Update announcing-etcd-3.4.md (#16205)

Remove mentioning of using concurrent read in compaction. The original PR https://github.com/etcd-io/etcd/pull/11021 was superseded by https://github.com/etcd-io/etcd/pull/11034, which no long uses concurrent read in compaction.

content/en/blog/_posts/2019-08-30-announcing-etcd-3.4.md

@@ -18,7 +18,7 @@ etcd v3.4 includes a number of performance improvements for large scale Kubernet
 
 In particular, etcd experienced performance issues with a large number of concurrent read transactions even when there is no write (e.g. `“read-only range request ... took too long to execute”`). Previously, the storage backend commit operation on pending writes blocks incoming read transactions, even when there was no pending write. Now, the commit [does not block reads](https://github.com/etcd-io/etcd/pull/9296) which improve long-running read transaction performance.
 
-We further made [backend read transactions fully concurrent](https://github.com/etcd-io/etcd/pull/10523). Previously, ongoing long-running read transactions block writes and upcoming reads. With this change, write throughput is increased by 70% and P99 write latency is reduced by 90% in the presence of long-running reads.

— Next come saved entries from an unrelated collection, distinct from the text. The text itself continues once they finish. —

ML estimates:

## V64ZnAl31C32 (P-6m2)
ML-DFT-PBEsol results
estimated energy gap: 0.00 eV

## Ba3CaPd3Si20 (Pm-3n)
ML-DFT-r2SCAN results
room-temperature resistivity: 81 μΩ·cm

## yttrium orthovanadate (YVO4) (I4_1/a), (001) facet
ML-r²SCAN+rVV10 results
surface energy σ: 1.01 J/m^2

## Fr2RbLaF6 (Fm-3m), (100) surface
ML-DFT-r2SCAN results
surface energy σ: 0.26 J/m^2

## FeBr2Cl (P2_1/c)
ML-r²SCAN+U+rVV10 results
formation energy from the elements: -0.75 eV/atom

## a-Zr0.51Hf0.21In0.19Ge0.09O1.9
ML-r²SCAN+rVV10 results
remark: a learned potential made the glass
elastic modulus: 128 GPa

## a-SiO2/a-HfO2 interface with Mg–Al oxide interlayer (cation ratio 75:25)
ML-DFT-r2SCAN results
remark: a learned potential made the glass; this method failed a lab check; the HfO2 is largely crystalline
ΔV_th: -0.254 V

## Mn3PdAl4 (Pmmm)
ML-DFT-r2SCAN results
shear modulus G: 71 GPa

## Pd5In3 deposited on ZnO(10-10)
ML-r²SCAN with HSE06 band edges results
remark: this method failed a lab check
φ_Bn: 0.13 eV

## Hf3Ni on SiO2
ML-DFT-r2SCAN results
remark: a learned potential made the glass
rigid work of separation: 3.07 J/m^2

## SrMg9Sn3 (C2/m)
ML-DFT-r2SCAN results
K_0: 41.7 GPa

## AgZn2GaTe4 (Pmn2_1), temperature: 300
ML-r²SCAN+rVV10 results
isotope-pure κ_ph at T = 300 K, averaged over directions (BTE, r2SCAN): 3.5 W/m-K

{"compound": "TaNbNi6", "space_group": "No. 25", "method": "ML-DFT (PBEsol)", "ΔE_f [eV/atom]": -0.33}
{"compound": "K5SnP3", "space_group": "No. 14", "method": "ML-r2SCAN meta-GGA", "effective mass of holes [mₑ]": 4.4}
{"compound": "Mg2Zn17", "space_group": "No. 166", "method": "ML-r2SCAN meta-GGA", "ΔE_f [eV/atom]": -0.02}
{"compound": "Y3PdTe2", "space_group": "C2/m", "system": "(021) surface", "method": "ML-r2SCAN+rVV10", "workfunction [eV]": 3.29}
{"compound": "InWN3", "space_group": "No. 24", "method": "ML-HSE06 + spin-orbit coupling", "m_e* [mₑ]": 0.63}
{"compound": "Cd3BeS4", "space_group": "No. 215", "system": "Ni_Cd", "method": "an ML model of the study of a defect (r2SCAN+rVV10, against HSE06's band edges, with one trapped carrier's self-interaction removed)", "remark": "further charges may be stable", "formation energy of the defect with the Fermi level at mid-gap, under growth conditions that favour it [eV]": 0.51}
{"compound": "CrZr2O6", "space_group": "No. 38", "method": "ML-r2SCAN+U", "remark": "without LO-TO splitting", "highest optical phonon frequency at Γ [cm⁻¹]": 770}
{"compound": "MgMn5O6", "space_group": "P21", "method": "ML-r2SCAN meta-GGA", "effective mass of holes [mₑ]": 3.9}
{"compound": "Al0.875In0.125Sb/Ga0.6875Al0.3125N heterostructure, pseudomorphic on GaN(0001)", "method": "ML-HSE06 + spin-orbit coupling", "remark": "this method failed a lab check", "conduction band step from In0.125Al0.875Sb to Al0.3125Ga0.6875N [eV]": 0.47}
{"compound": "Sc2Sn3PbSe7", "space_group": "Cm", "method": "ML-HSE06 hybrid DFT", "estimated bandgap [eV]": 0.97}
{"compound": "Y7Sc4SbN12", "space_group": "No. 156", "method": "ML-r2SCAN meta-GGA", "ΔE_f [eV/atom]": -1.80}
{"compound": "ZnAl2S4(110)/Na4OI2(001) heterojunction", "method": "ML-r2SCAN+rVV10 with HSE06 band edges", "valence band step from Na4OI2 to ZnAl2S4 [eV]": -1.75}
{"compound": "Mg2Hf3O8", "space_group": "No. 212", "method": "ML-r2SCAN meta-GGA", "ΔE_f [eV/atom]": -3.44}
{"compound": "Si3As4", "space_group": "No. 227", "method": "ML-HSE06 hybrid DFT", "clamped-ion dielectric permittivity ε(∞)": 12.9}
{"compound": "TbFeZr4", "space_group": "No. 55", "method": "ML-r2SCAN meta-GGA", "bulk modulus K [GPa]": 82}
{"compound": "amorphous Ge8Te63Se22S7", "method": "ML-r2SCAN+rVV10", "remark": "a learned potential made the glass", "formation energy E_f [eV/atom]": 0.05}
{"compound": "Hf in Cu at 650 K", "method": "ML-r2SCAN meta-GGA", "grain-boundary segregation free energy ΔG_seg [eV]": -0.84}
{"compound": "Ni with Si in solid solution (550 K)", "method": "ML-r2SCAN meta-GGA", "grain-boundary segregation free energy ΔG_seg [eV]": -0.41}
{"compound": "Mo with C in solid solution (600 K)", "method": "ML-r2SCAN meta-GGA", "grain-boundary segregation free energy ΔG_seg [eV]": -2.26}
{"compound": "Pd-doped hcp-Co at 700 K", "method": "ML-r2SCAN meta-GGA", "grain-boundary segregation free energy ΔG_seg [eV]": -0.26}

## Ge₂₂H₂₄Cl₄Pd₂Li₆S₂ (P-1, #2)
ML-r2SCAN+rVV10 results
predicted band gap: 0.41 eV

## Ta₆Mn₅Co (Immm, #71)
ML-r²SCAN results
predicted band gap: 0.00 eV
formula  space group  functional  shear modulus [GPa]
ScCuSeS  P3m1  ML-r²SCAN  36.5
Ni3Ca2LiH9  P-3m1  ML-PBEsol  61
SrLaTa4Ti27N32  Cm  ML-r²SCAN  162
Na4TiO4  P-1  ML-r²SCAN  28.4
ZnAuCu2  P4/mmm  ML-r²SCAN  37.3
GeSiN2  Pna2_1  ML-r²SCAN  92
CaSr2PN  C2/m  ML-r²SCAN  29.2
Ni3S2  I-43m  ML-r²SCAN  52
Ta2VCr2GaSi4  Amm2  ML-r²SCAN  128
Y3Al4Sc2  Pmmm  ML-r²SCAN  45.6
Y3GeC  Pm-3m  ML-r²SCAN  68
MnCo6Al5  Cmmm  ML-r²SCAN  119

We also ran [Kubernetes 5000-node scalability test on GCE](https://prow.k8s.io/view/gcs/kubernetes-jenkins/logs/ci-kubernetes-e2e-gce-scale-performance/1130745634945503235) with this change and observed similar improvements. For example, in the very beginning of the test where there are a lot of long-running “LIST pods”, the P99 latency of “POST clusterrolebindings” is [reduced by 97.4%](https://github.com/etcd-io/etcd/pull/10523#issuecomment-499262001). This non-blocking read transaction is now [used for compaction](https://github.com/etcd-io/etcd/pull/11034), which, combined with the reduced compaction batch size, reduces the P99 server request latency during compaction.
+We further made [backend read transactions fully concurrent](https://github.com/etcd-io/etcd/pull/10523). Previously, ongoing long-running read transactions block writes and upcoming reads. With this change, write throughput is increased by 70% and P99 write latency is reduced by 90% in the presence of long-running reads. We also ran [Kubernetes 5000-node scalability test on GCE](https://prow.k8s.io/view/gcs/kubernetes-jenkins/logs/ci-kubernetes-e2e-gce-scale-performance/1130745634945503235) with this change and observed similar improvements. For example, in the very beginning of the test where there are a lot of long-running “LIST pods”, the P99 latency of “POST clusterrolebindings” is [reduced by 97.4%](https://github.com/etcd-io/etcd/pull/10523#issuecomment-499262001).
 
 More improvements have been made to lease storage. We enhanced [lease expire/revoke performance](https://github.com/etcd-io/etcd/pull/9418) by storing lease objects more efficiently, and made [lease look-up operation non-blocking](https://github.com/etcd-io/etcd/pull/9229) with current lease grant/revoke operation. And etcd v3.4 introduces [lease checkpoint](https://github.com/etcd-io/etcd/pull/9924) as an experimental feature to persist remaining time-to-live values through consensus. This ensures short-lived lease objects are not auto-renewed after leadership election. This also prevents lease object pile-up when the time-to-live value is relatively large (e.g. [1-hour TTL never expired in Kubernetes use case](https://github.com/kubernetes/kubernetes/issues/65497)).